Food waste is back in the news and isn’t it a bloody disaster. Journalists are literally sticking their noses in Brit’s fridges, pulling their sassiest expression before announcing that they’ve found yet another family who throws food away each week, breaking bloody news. Call me ignorant but I don’t see people going into landfills and counting uneaten carrots, the massive food waste problem is predominantly down to supermarkets.
I like to go to the gym fairly late so that I can pop to Waitrose on my way home and see if any tasty items have been reduced to 10p. I’m well aware that I am taking care of their supply chain in doing so, whoever over ordered that Scottish salmon is simply transferring the blame to the household. Milk is always in the reduced section, and if they can’t get rid of it to shoppers with large enough freezers, off it goes to waste. At least in France they’re sensible enough to have put a law in place which requires supermarkets to donate wasted food to charities. Here, we seem to think it’s better to let people starve than eat something that’s a few hours over its sell-by date.
Tesco’s April 2017 report showed that the supermarket threw away 59,400 tonnes of food in 2015/16 – and that’s just the stuff they declared. It’s brave of them too, none of the other big supermarkets released actual figures on their food waste count. Sadly, wonky veg boxes just aren’t cutting the mustard, supply chains are clearly still crap, something needs to be done. In thousands of years time, when we’re all dead and buried, there are going to be people (maybe aliens) digging up remains and finding obesity alongside starvation and wondering what sort of hell we lived in.

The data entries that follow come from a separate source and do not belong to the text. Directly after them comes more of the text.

Relaxed structures: In0.8125Ga0.1875As/In0.8125Al0.1875P on InP(001)

Each layer is strained to the substrate's lattice, and an alloy is one quasirandom cell.

A superlattice of the two layers (Al5As24Ga5In38P24), relaxed in r2SCAN:
96
Lattice="8.3226 0 0 0 8.3226 0 0 0 35.5262" pbc="T T T"
Ga 4.211 4.21 0.768
In 8.28 4.204 0.774
In 4.205 8.285 0.781
In 8.268 8.274 0.772
As 2.183 4.194 2.161
As 6.146 4.257 2.309
As 2.082 8.305 2.279
As 6.226 8.215 2.428
In 2.124 2.126 3.774
In 6.209 2.111 3.827
In 2.111 6.208 3.82
Ga 6.198 6.197 3.838
As 8.225 6.223 5.244
As 0.019 2.086 5.317
As 4.152 2.175 5.432
As 4.246 6.146 5.361
Ga 4.177 4.174 6.858
In 8.314 4.174 6.862
In 4.172 8.305 6.869
In 8.308 8.298 6.862
As 2.183 4.175 8.314
As 6.145 4.16 8.334
As 2.088 8.316 8.434
As 6.232 0.001 8.455
In 2.123 2.123 9.969
In 6.206 2.121 9.972
In 2.122 6.205 9.966
In 6.203 6.202 9.969
As 8.317 2.088 11.503
As 0.002 6.23 11.483
As 4.176 2.182 11.622
As 4.161 6.144 11.603
Ga 4.175 4.176 13.078
In 8.307 4.171 13.071
In 4.174 8.313 13.076
In 8.299 8.307 13.075
As 2.177 4.151 14.507
As 2.085 0.018 14.619
As 6.146 4.244 14.576
As 6.225 8.225 14.691
In 6.205 2.108 16.118
In 2.114 6.21 16.112
Ga 6.196 6.199 16.097
In 2.127 2.121 16.163
As 8.215 6.227 17.508
As 4.259 6.137 17.629
As 8.305 2.081 17.657
As 4.192 2.185 17.778
Al 4.203 4.207 19.171
In 8.279 4.205 19.153
In 4.201 8.277 19.155
In 8.272 8.268 19.165
P 2.181 4.194 20.451
P 6.14 4.276 20.594
P 2.088 8.301 20.568
P 6.222 8.21 20.71
In 2.12 2.121 21.961
In 6.205 2.115 22.005
In 2.117 6.209 22.011
Al 6.206 6.208 22.027
P 8.224 6.228 23.326
P 0.012 2.089 23.392
P 4.26 6.138 23.445
P 4.151 2.184 23.511
Al 4.176 4.174 24.837
In 8.31 4.175 24.835
In 4.173 8.307 24.841
In 8.308 8.304 24.836
P 2.185 4.173 26.181
P 6.137 4.159 26.204
P 6.231 0.003 26.323
P 2.089 8.317 26.299
In 2.12 2.122 27.732
In 6.206 2.119 27.738
In 2.118 6.207 27.726
In 6.203 6.204 27.732
P 0.002 6.233 29.14
P 8.316 2.09 29.165
P 4.172 2.186 29.283
P 4.158 6.138 29.259
Al 4.173 4.177 30.627
In 8.306 4.174 30.624
In 4.173 8.311 30.628
In 8.303 8.309 30.629
P 2.183 4.153 31.952
P 6.137 4.261 32.018
P 2.088 0.014 32.071
P 6.225 8.225 32.138
Al 6.208 6.205 33.437
In 2.121 2.123 33.502
In 6.209 2.119 33.452
In 2.115 6.207 33.459
P 8.21 6.225 34.752
P 8.301 2.088 34.894
P 4.275 6.148 34.866
P 4.194 2.185 35.008
Relaxed structures: NaAuBr2

In NaAuBr2, every Au atom was replaced by Cu or Hg. Each began in the structure of NaAuBr2, and the atoms and the lattice relaxed within its symmetry.

NaCuBr2 (R-3m), unstable to distortion according to a learned potential, relaxed in r2SCAN (VASP):
{"group": "R-3m", "cell": {"a": 3.979, "c": 19.513}, "sites": [["Br", "6c", 0, 0, 0.2408], ["Cu", "3b", 0, 0, 0.5], ["Na", "3a", 0, 0, 0]]}

NaCuBr2 (R-3m), unstable to distortion according to a learned potential, relaxed in PBEsol (VASP):
{"group": "R-3m", "cell": {"a": 3.935, "c": 19.412}, "sites": [["Br", "6c", 0, 0, 0.2385], ["Cu", "3b", 0, 0, 0.5], ["Na", "3a", 0, 0, 0]]}

NaHgBr2 (R-3m), unstable to distortion according to a learned potential, relaxed in PBEsol (VASP):
{"group": "R-3m", "cell": {"a": 4.297, "c": 20.781}, "sites": [["Br", "6c", 0, 0, 0.2555], ["Hg", "3b", 0, 0, 0.5], ["Na", "3a", 0, 0, 0]]}

NaHgBr2 (R-3m), held on the lattice of NaAuBr2, relaxed in r2SCAN (VASP):
{"group": "R-3m", "cell": {"a": 4.237, "c": 19.432}, "sites": [["Br", "6c", 0, 0, 0.2591], ["Hg", "3b", 0, 0, 0.5], ["Na", "3a", 0, 0, 0]]}

NaHgBr2 (R-3m), held on the lattice of NaAuBr2, relaxed in PBEsol (VASP):
{"group": "R-3m", "cell": {"a": 4.227, "c": 18.91}, "sites": [["Br", "6c", 0, 0, 0.2578], ["Hg", "3b", 0, 0, 0.5], ["Na", "3a", 0, 0, 0]]}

Wine struggles to go out of date, in fact the best stuff just gets better with age, like cheese. Let’s all live off cheese and wine, and cured meats, and maybe olives too, grow the veg at home and visit the local butchers for the rest, wouldn’t that be blissful.
San Antolin Reserva 2010
This is a Spanish wine, it’s produced from the Merlot Cabernet Sauvignon grape, it’s 14% and you can buy it from Waitrose for a cheeky tenner and get 1p back. I really didn’t need it after having quite a boozy weekend but Sunday evenings require wine in front of the fire and this served the purpose. It’s a yummy red that vanishes from the glass at an alarming rate. Very ripe, fruity, plum flavours with a smoky finish.